Global competition also smacked Georgia blueberry farmers, who lost 80 percent of their crop due to poor weather conditions early in the year, according to the state’s agriculture commissioner.
Normally, diminished harvests would lead to higher prices, Black said, but those for blueberries tanked. He blamed inexpensive Mexican imports when Georgia blueberries were in season.
They and other growers have wrestled with other issues in recent years, including tiny white flies that harassed cotton and vegetable plants last year, uncertainty about visas for foreign migrant farm workers, and damage from the leftovers of Hurricane Irma in 2017.

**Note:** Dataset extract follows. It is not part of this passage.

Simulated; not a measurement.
{"formula": "FeV3O8", "space_group": "Cm", "property": "lattice thermal conductivity", "of": {"temperature_K": 600}, "method": {"name": "the phonons' Boltzmann equation with three-phonon, four-phonon and isotope scattering but none by spins, and wave-like tunnelling between branches, on forces from r²SCAN+U", "program": "The DFT code, phono3py 4.13 and FourPhonon 1.3, with our own scripts for the force constants", "known_error": "Our test against measurement left out runs that failed such a check."}, "notes": ["The crystal is taken as perfectly ordered, and any mixing of its elements on one kind of site, as in a solid solution, would usually lower the conductivity, and greatly if their masses differ widely.", "An element's sites are numbered in the order in which the structure lists them.", "Wavevectors q are in the reciprocal axes of the conventional cell.", "The remaining notes are on the crystal's structure and ground state.", "In our tests on oxides, the gap in r²SCAN with a U missed measured ones by 0.5 eV on average, and was about as often too wide as too narrow.", "r²SCAN+U can choose the wrong magnetic order, or give one to a crystal that really has none."], "caution": "Some of these results are doubtful; see the notes after them.", "values": {"conductivity_W_per_m_K": null}, "structure": {"cell": {"a": 11.943, "b": 3.742, "c": 6.453, "beta": 106.49}, "sites": [["Fe", "2a", 0, 0, 0], ["V", "2a", 0.1088, 0, 0.5807], ["V", "2a", 0.303, 0, 0.0138], ["V", "2a", 0.4109, 0, 0.5895], ["O", "2a", 0.0773, 0, 0.3173], ["O", "2a", 0.1552, 0, 0.9489], ["O", "2a", 0.2607, 0, 0.6668], ["O", "2a", 0.3491, 0, 0.3227], ["O", "2a", 0.4611, 0, 0.9414], ["O", "2a", 0.5773, 0, 0.6117], ["O", "2a", 0.8397, 0, 0.0186], ["O", "2a", 0.9522, 0, 0.6481]], "relaxed_in": "r²SCAN+U (U = 2.5 eV on Fe and 1 eV on V)", "starting_structure": "a calculated one from the Alexandria database"}, "ground_state": {"method": "r²SCAN+U", "program": "dft", "energy_above_hull_meV_per_atom": 25, "magnetic_order": "antiferromagnetic"}, "notes_on_the_results": {"notes": ["The conductivity isn't settled, since the fitted force constants miss the cubic forces by 25.7%, where the limit is 25%. That is a failure of the fit, which in a magnet or a metal can come of the electrons changing their state as the atoms move.", "The solution itself came to 3.61 W/(m K), as a mean over directions. That and the figures below may be far off, and count as no values. The force constants were fitted to the forces in 70 randomly displaced supercells, with Born charges found by perturbation theory with PBEsol+U, on the crystal as relaxed in that, with a U of 3.5 eV on Fe and 2.4 eV on V.", "By direction, the solution came to 3.17 W/(m K) along a, 4.75 along b and 2.91 along c.", "The forces are those of the antiferromagnetic state that was calculated, at 0 K. Its spins or orbitals then have less symmetry than the crystal, so the fit averages the force constants over their domains, and misses the harmonic forces by 2.4%. Heat that the spins carry is left out, and so is their scattering of phonons. That scattering would lower the lattice's part, above all where the spins are disordered. In our test at 300 K, MnF₂, MnO and MnTe, and NiO and Fe₂O₃ with a U, came out at 0.7 to 1.4 times their measured conductivities, but Cr₂O₃ at 3.4 times.", "The heat capacity is 3.29 MJ/(m³ K). In displacements as large as classical thermal motion's, the cubic forces are 24% of the harmonic ones. The strongest bonds set that figure, which says little of a loosely held atom. Over all the modes, most of which carry little heat, the phonons' widths are on average 5.1% of their frequencies. Four-phonon collisions make 8% of the scattering of those that carry the heat.", "Half of the heat is carried by phonons below 71 cm⁻¹, and nine tenths below 292, in a spectrum that reaches 981 and whose widest gap runs from 716 to 781. Half is carried by free paths of over 16 nm, in modes that hold 0.56% of the heat capacity. Half is carried by phonons that are faster than 3.6 km/s, and half by those that live longer than 3.3 ps. These medians follow whichever modes still carry the heat, so more scattering can raise them.", "By frequency, in steps of 50 cm⁻¹ from zero, the shares of the heat are 32, 36, 11, 6, 3, 2, 2, 1, 1 and 1%, with 5% above 500. By branch, counted from the lowest at each wavevector, the first 6 carry 38, 26, 14, 2, 2 and 2%, and the other 30 together 16%.", "These are the 8 modes with the largest shares of the heat on this mesh of 910 wavevectors, each with its number of equivalent wavevectors, its frequency, speed and lifetime, and their joint share: branch 1 at q = (0, 1/13, 0), ×2, 23 cm⁻¹, 3.4 km/s, 74 ps, 4.0%; branch 2 at q = (0, 1/13, 0), ×2, 26 cm⁻¹, 4.0 km/s, 49 ps, 3.5%; branch 1 at q = (1/5, 0, 0), ×2, 20 cm⁻¹, 3.5 km/s, 79 ps, 3.2%; branch 1 at q = (1/5, 0, −1/7), ×2, 30 cm⁻¹, 3.6 km/s, 47 ps, 2.8%; branch 2 at q = (0, 0, 1/7), ×2, 27 cm⁻¹, 3.4 km/s, 44 ps, 2.4%; branch 1 at q = (0, 0, 1/7), ×2, 26 cm⁻¹, 3.4 km/s, 40 ps, 2.2%; branch 1 at q = (0, 1/13, 1/7), ×4, 37 cm⁻¹, 3.7 km/s, 20 ps, 2.1%; branch 3 at q = (1/5, 0, 0), ×2, 46 cm⁻¹, 7.7 km/s, 8.9 ps, 1.8%. The modes nearest Γ also stand for the longer waves that the mesh misses, so their shares, and those of the lowest frequencies, depend on the mesh.", "It would be 8% higher without four-phonon scattering, the same with one isotope of each element, and 1% lower by relaxation times, which treat every collision as resisting the flow. Tunnelling between modes gives 22% of it, or 0.79 W/(m K), which is left out of the shares of the heat above. Our own correction for the longest sound waves, which phono3py's mesh samples poorly, gives 12% of the conductivity. In grains of 100 nm, whose walls scatter every phonon, it is 2.89 W/(m K), or 80% as much. That includes 0.79 W/(m K) of tunnelling, which was calculated again with the walls' scattering added to the modes' widths. Of the heat in those grains, tunnelling aside, half is carried below 88 cm⁻¹ and nine tenths below 343, and the lowest three branches carry 70%. With tunnelling, the conductivity within such a grain is 2.53 W/(m K) along a, 3.87 along b and 2.26 along c. Tunnelling isn't calculated again for the mean values without four-phonon scattering and with one isotope of each element, but is held at 0.79 W/(m K).", "By the fitted force constants, the lowest optical mode at Γ is 123 cm⁻¹, moving the atoms mostly along b, with 76% of its kinetic energy on V (64% on V1 and 12% on V2), 13% on O and 11% on Fe; and the lowest mode of the waves that double the cell, at q = (0, 0, 1/2), is 69 cm⁻¹, moving the atoms mostly along b, with 52% of its kinetic energy on V (27% on V1 and 13% on V3), 34% on O and 14% on Fe. A mode can be low because its atoms are heavy, so these shares needn't show which atom is held most loosely.", "At 600 K its phonons are strongly damped. Heat then also shifts their frequencies, which is left out, and can change the value by a third or more.", "A separate calculation of its harmonic spectrum, by frozen waves, found no imaginary mode at its own wavevectors.", "The remaining notes are on the crystal's structure and ground state.", "Another structure of this formula, one from Alexandria in space group P-1, lies 6 meV per atom below the crystal.", "In its magnetic order, a distortion shifts atoms by up to 0.01 Å, which is averaged out in the structure that is given."]}, "run_times": {"this_property": ["Drawing of randomly displaced supercells: 3 s on 4 vCPUs (AMD EPYC).", "r²SCAN+U single point, 74 runs (spin-polarised): from 43 s (72 atoms, 2×2×2 k-mesh) to 7.6 min (120 atoms, 9 k-points) on 16 vCPUs, summing to 2.5 h.", "PBEsol+U single point, 4 runs (24 atoms, spin-polarised): from 17 s (3×3×3 k-mesh, light settings) to 28 s (36 k-points) on 4 vCPUs (AMD EPYC), summing to 88 s.", "PBEsol+U single point, 2 runs (24 atoms, spin-polarised): 38 s (150 k-points) and 43 s (192 k-points) on 16 vCPUs (AMD EPYC).", "PBEsol+U search for the lowest filling of the orbitals, 2 runs (24 atoms, 8 k-points, spin-polarised, light settings): 13 to 33 s each on 4 vCPUs (AMD EPYC).", "PBEsol+U relaxation (24 atoms, 64 k-points, spin-polarised, 7 steps): 40 s on 16 vCPUs (AMD EPYC).", "PBEsol+U single point with band energies, 3 runs (24 atoms, 150 k-points, spin-polarised): from 35 s (bands at 15 k-points) to 88 s (bands at 279 k-points) on 16 vCPUs (AMD EPYC), summing to 2.8 min.", "PBEsol+U DFPT permittivity and Born charges with their ground state (24 atoms, 100 k-points, further k-points of its own for the field's response, spin-polarised): 2.0 min on 16 vCPUs (AMD EPYC).", "phono3py and FourPhonon, phonon Boltzmann transport with three-phonon scattering and randomly sampled four-phonon processes, after a fit of force constants to given forces (12 atoms, 910 three-phonon q-points): 9.2 min on 16 vCPUs (AMD EPYC).", "Together these used 45 vCPU-hours."]}}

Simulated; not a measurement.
{"formula": "La2PdSe3", "space_group": "Pnma", "property": "spin–orbit splittings at the band edges", "method": {"name": "r²SCAN with spin–orbit coupling", "program": "dft", "known_error": "In our tests on 11 semiconductors with no atom heavier than tellurium, r²SCAN's split-off energies were typically 5% under the measured ones (in Carrier and Wei, arXiv:cond-mat/0403409), while its gaps are usually too narrow, and its spin splittings have had only one test against measurement (Sakano et al., arXiv:1205.3005)."}, "notes": ["The bands, and so the gap, were made self-consistent with spin–orbit coupling, with no atom moved.", "The crystal has an inversion, which with time reversal keeps every level twofold, so no band's spins are split.", "Coordinates of k are in the reciprocal axes of the conventional cell."], "caution": "The crystal's structure or ground state is in some doubt; see the notes after the results.", "structure": {"cell": {"a": 8.524, "b": 4.219, "c": 16.533}, "sites": [["La", "4c", 0.0866, 0.25, 0.2176], ["La", "4c", 0.2684, 0.25, 0.9716], ["Pd", "4c", 0.123, 0.25, 0.633], ["Se", "4c", 0.0275, 0.25, 0.3994], ["Se", "4c", 0.1883, 0.25, 0.7852], ["Se", "4c", 0.3974, 0.25, 0.5732]], "relaxed_in": "r²SCAN+rVV10", "starting_structure": "a calculated one from the Alexandria database"}, "values": {"r²SCAN_gap_without_the_coupling_eV": 0.48, "r²SCAN_gap_with_the_coupling_eV": 0.47, "valence_top_at": "near k = (0.38, 0, 0)", "conduction_bottom_at": "near k = (0.12, 0, 0)", "valence_spin_splitting_meV": 0, "valence_spin_splitting_coefficient_α_eV_Å": 0, "conduction_spin_splitting_meV": 0, "conduction_spin_splitting_coefficient_α_eV_Å": 0}, "ground_state": {"method": "r²SCAN+rVV10", "program": "dft", "energy_above_hull_meV_per_atom": 46, "magnetic_order": "none"}, "notes_on_the_results": {"notes": ["Without the coupling, neither edge is a threefold level that lies clear of the other bands, so no split-off energy is given.", "The remaining notes are on the crystal's structure and ground state.", "In r²SCAN+rVV10, a gap as narrow as this crystal's is often half the real one, or less."]}, "run_times": {"this_property": ["r²SCAN single point (24 atoms, 16 k-points): 19 s on 4 vCPUs (AMD EPYC 9R45).", "r²SCAN single point (24 atoms, 80 k-points): 12 s on 16 vCPUs (AMD EPYC).", "r²SCAN single point with band energies (24 atoms, 36 k-points, bands at 66 k-points): 64 s on 16 vCPUs (Intel Xeon).", "r²SCAN single point with band energies (24 atoms, 36 k-points, bands at 15 k-points): 36 s on 4 vCPUs (Intel Xeon 6975P-C).", "r²SCAN+SOC single point with band energies (24 atoms, 30 k-points, with a search for the band edges over many further k-points): 54 s on 16 vCPUs (AMD EPYC).", "Together these used 38 vCPU-minutes."]}}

Not all growers suffered this year, though.
Poultry, the biggest single chunk of agriculture in the state, had a fairly typical year.Meat producers in general did well, according to Kent Wolfe, who directs UGA’s Center for Agribusiness and Economic Development.
And north Georgia farmers generally had an average to better than average year, at least as far as the size of their harvests, according to Bernard Sims, a Ringgold, Ga., sod farmer and a vice president of the Georgia Farm Bureau. Sims also grows some corn, soybeans and strawberries.
Average might sound like nirvana for some. Said south Georgia pecan farmer Richard Grebel, who lost millions of dollars worth of crops, “I’m ready to put 2018 to bed and start 2019.”